Miliband urges Kabul to pursue peaceful settlement
British Foreign Secretary David Miliband urged the Afghan government to aggressively pursue a political settlement with insurgents to help end the war in Afghanistan and do it now while the military and civilian surges are putting pressure on the Taliban.
Mr Miliband said in a speech delivered at Massachusetts Institute of Technology that conditions made it possible for sides to come together since the current military surge has been seen as a success.
“But my argument today is that now is the time for the Afghans to pursue a political settlement with as much vigour and energy as we are pursuing the military and civilian effort,” said Mr Miliband, a 1990 MIT graduate.

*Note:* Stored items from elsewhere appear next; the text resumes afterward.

When an O atom (bonded to 3 In and 1 Ga; 3.08 Å from the defect) at an O vacancy (charge 0; the missing O was bonded to 1 In and 2 Ga; nearest metals Ga at 1.5 Å, In at 1.9 Å, Ga at 2.4 Å, Ga at 2.7 Å and Ga at 3.5 Å) in amorphous In-Ga oxide (In:Ga = 3:1) is calculated with r²SCAN (remark: not checked against measurements; a learned potential made the glass; with the core hole its sign may differ), the initial-state O 1s core-level binding energy shift relative to the O average in the defect-free film is 0.14 eV and the defect-induced initial-state shift in the O 1s binding energy of the same atom is -0.09 eV.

DFT results

With LDA, we obtain for a substitutional phosphorus impurity at the sulfur site in NbMoSSe3 (Pmm2, orthorhombic) (1 in every 4 substituted) a density of states within about 0.4 eV of the Fermi level of 0.552 states/eV per atom.

Calculations on a neutral gallium-on-scandium antisite defect (8-fold site) in Sc4PdCu2Ga (R-3m, rhombohedral) (supercell size: 32 atoms) with HISS yield a density of states within about 0.4 eV of the Fermi level of 0.479 states/eV per atom.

Simulation summary

Y2Sc2GaN5 [Cm] by LAK → hole effective mass mh* harmonically averaged over directions 0.542 m0
gray antimony (Sb) by PBEsol+D3(BJ) (remark: doubtful) → D(E) averaged from about 0.2 eV below to about 0.2 eV above EF 0.135 states/eV per atom
monoclinic BeCd4Se2Te3 [Cm, no. 8], under uniaxial strain of +2% in the [001] direction, other dimensions fixed by PBEsol → energy relative to the unstrained structure 2.057 meV atom⁻¹, stress along the uniaxial loading direction (positive for tension) 1.268 GPa
rhombohedral ScGaO3 [R3c, no. 161], at 10 GPa by PW91 → theoretical E_gap 4.18 eV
Formula	Space group	System	measured	Method	Remark	Result
Cd2Se3S	P21	temperature: 300	-	derived from AMSET without the carriers' screening of phonons (r²SCAN's bands fitted to HSE06's, with spin-orbit coupling), and from the phonons' Boltzmann equation (r²SCAN+rVV10)	-	peak figure of merit with holes at 600 K for the lattice scaled from 300 K 0.8
NiAlO₂	R3̄m	no spin	-	r²SCAN+U	-	density 5.10 g/cm³; states at Fermi level 0.122 per eV per atom
LaPr₆Pd	P6̄m2	-	-	r2SCAN meta-GGA	4f moments left out; the magnetic order is undecided	largest atomic moment 0.39 μB; magnetisation 0.00 T; size of the spin polarisation at Fermi level 0.00 %; lead of parallel spins over the best other order -1 meV per magnetic atom
GaAsO₄ (gallium orthoarsenate)	P2₁/c	(102̄) surface plane	-	r2SCAN meta-GGA	-	surface energy 1.22 J/m2
Bi₅Ga₄O₁₁	Pmc2₁	-	-	r²SCAN+rVV10	-	density 7.91 g/cm³; energy above competing phases 111 meV/atom; cohesive energy 4.31 eV/atom; states at Fermi level 0.05 per eV per atom
K2Cr3Hf4Si3O24	C2	-	-	r2SCAN meta-GGA	-	formation energy -2.79 eV/atom
Sr₄PdPt₄Cd	C2/m	-	-	r2SCAN meta-GGA	-	formation energy -0.82 eV/atom
Ca₃HfSn₂N₆	P3̄m1	-	-	r²SCAN+rVV10	-	volume 12.9 Å³/atom
IrGe	P6₃/mmc	-	-	r2SCAN meta-GGA	-	density 13.60 g/cm³; energy above competing phases 59 meV/atom; cohesive energy 5.78 eV/atom; states at Fermi level 0.34 per eV per atom
LiCaSbSiO6	P42/n	-	-	r²SCAN, harmonic	-	lowest optical phonon at Γ (negative if imaginary) by r2SCAN 112 cm⁻¹; highest phonon at Γ without the LO shift by r2SCAN 827 cm⁻¹; lowest phonon among the waves that double the cell (negative if imaginary) by r2SCAN 99 cm⁻¹; most imaginary phonon (negative, or 0 if there is none) by r2SCAN 0 cm⁻¹; top of the phonon spectrum by r2SCAN 858 cm⁻¹; mean phonon frequency by r2SCAN 415 cm⁻¹
YCuZn12	Fm-3c	spin-orbit: if heavy	-	phonons alone in r²SCAN, at 300 K	-	phonon-limited resistivity at 300 K in r2SCAN, with any correction for spin-orbit coupling 16.95 μΩ cm; mean free path of electrons at 300 K in r2SCAN, with any correction for spin-orbit coupling 19.6 nm
Cu₃VSeS₃	R3m	-	-	r²SCAN+rVV10	-	net magnetic moment 0.00 μB/atom
GaBr (gallium(I) bromide)	Cmcm	-	-	r²SCAN+D4	-	computed band gap 1.47 eV
Ba₃Zn₂Ga₄	Cmmm	spin-orbit: if heavy	-	linear response in r²SCAN	-	electron-phonon coupling λ 0.62
Cu₂O (copper(I) oxide)	Pn3̄m	temperature: 300	thermal conductivity 5.6 W/(m K) (single crystal, 300 K)	Boltzmann equation in PET-MAD, on a structure that the potential relaxed and DFT didn't	-	mean lattice thermal conductivity at 300 K by the Boltzmann equation in a learned potential 4.23 W/(m K); lattice thermal conductivity in its best direction at 300 K by the Boltzmann equation in a learned potential 4.23 W/(m K); lattice thermal conductivity in its worst direction at 300 K by the Boltzmann equation in a learned potential 4.23 W/(m K); ratio of the best direction's lattice thermal conductivity to the worst's at 300 K by the Boltzmann equation in a learned potential 1.00; mean lattice thermal conductivity with one isotope of each element at 300 K by the Boltzmann equation in a learned potential 4.28 W/(m K); mean width of the phonons, as a share of their frequency, at 300 K by the Boltzmann equation in a learned potential 4.20 %
MnAg₃	Cmmm	-	-	r2SCAN meta-GGA	-	volume 17.0 Å³/atom
DyPd2Sn	Fm-3m	-	-	r2SCAN meta-GGA	4f moments left out	net magnetic moment 0.00 μB/atom
SiC	P-3m1	-	SiC (cubic, F-43m): bulk modulus 210 GPa (293 K, polycrystal average from single-crystal data)	r2SCAN meta-GGA	-	bulk modulus 215 GPa
Sn2Sb2Se5	P-3m1	temperature: 900, bands: hse06, carriers: holes, doping: 19	-	AMSET without the carriers' screening of phonons (r²SCAN's bands fitted to HSE06's, with spin-orbit coupling)	-	Seebeck coefficient with 10¹⁹ holes per cm³ at 900 K by AMSET 126 μV/K; peak power factor with holes at 900 K by AMSET 19.6 μW/(cm K²); peak power factor with holes at 900 K by AMSET along the best axis 23.5 μW/(cm K²); ratio of the best axis's peak power factor with holes at 900 K by AMSET to the worst axis's at that doping 2.0; peak figure of merit with holes at 900 K for an assumed lattice 1.18
Cd₂Hf₇O₁₆	R3̄	-	-	HSE06 hybrid DFT	-	computed band gap 4.35 eV
CuPtO₂	Pmna	temperature: 300	-	Boltzmann equation in r²SCAN+U	without scattering by spins	mean lattice thermal conductivity in r2SCAN+U at 300 K 51.0 W/(m K); lattice thermal conductivity in its worst direction at 300 K by the Boltzmann equation in r2SCAN+U 41.83 W/(m K); ratio of the best direction's lattice thermal conductivity to the worst's at 300 K by the Boltzmann equation in r2SCAN+U 1.35
double perovskite NiMnIn₂O₆	-	-	-	r²SCAN+U	-	shear modulus 87 GPa; Young's modulus 227 GPa
OsIr₂ZnGa₂Ge₂	Pnn2	-	-	r2SCAN meta-GGA	-	shear modulus 85 GPa; Young's modulus 222 GPa
Pr₄W₈Si₈C₃	P4/mmm	-	-	r2SCAN meta-GGA	-	density 9.83 g/cm³; energy above competing phases 13 meV/atom; states at Fermi level 0.40 per eV per atom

“The political settlement needs to be external as well as internal, involving all of Afghanistan’s neighbours, as well as those parts of the insurgency willing permanently to sever ties with al Qaida, to give up their armed struggle, and live within the Afghan constitutional framework.”
Mr Miliband acknowledged that “violence of the most murderous ... kind started this war”, but he said politics could bring an end to it.
Mr Miliband also said that the majority of insurgents aren’t committed to al Qaida’s extremist views and are motivated by their dissatisfaction with expanded international forces and corruption within the Afghan government.
He said they could be reintegrated into Afghan society, a key element to ending the war.
“Some insurgents are committed to al Qaida’s extremist agenda,” Mr Miliband said. “There will never be reconciliation with them – they must be beaten back.”
Mr Miliband’s speech comes as the Afghan government is putting finishing touches on a reintegration plan to woo low- and midlevel Taliban fighters with economic incentives.
Afghan President Hamid Karzai said this week an action plan for reintegrating Taliban fighters into society and talking with the insurgency’s top leaders will be crafted at a spring peace meeting, known as a jirga, in Kabul.
Afghan Education Minister Farooq Wardak, who is working to set up the meeting, told members of the parliament that 1,400 people will attend the three-day jirga, which will start April 29.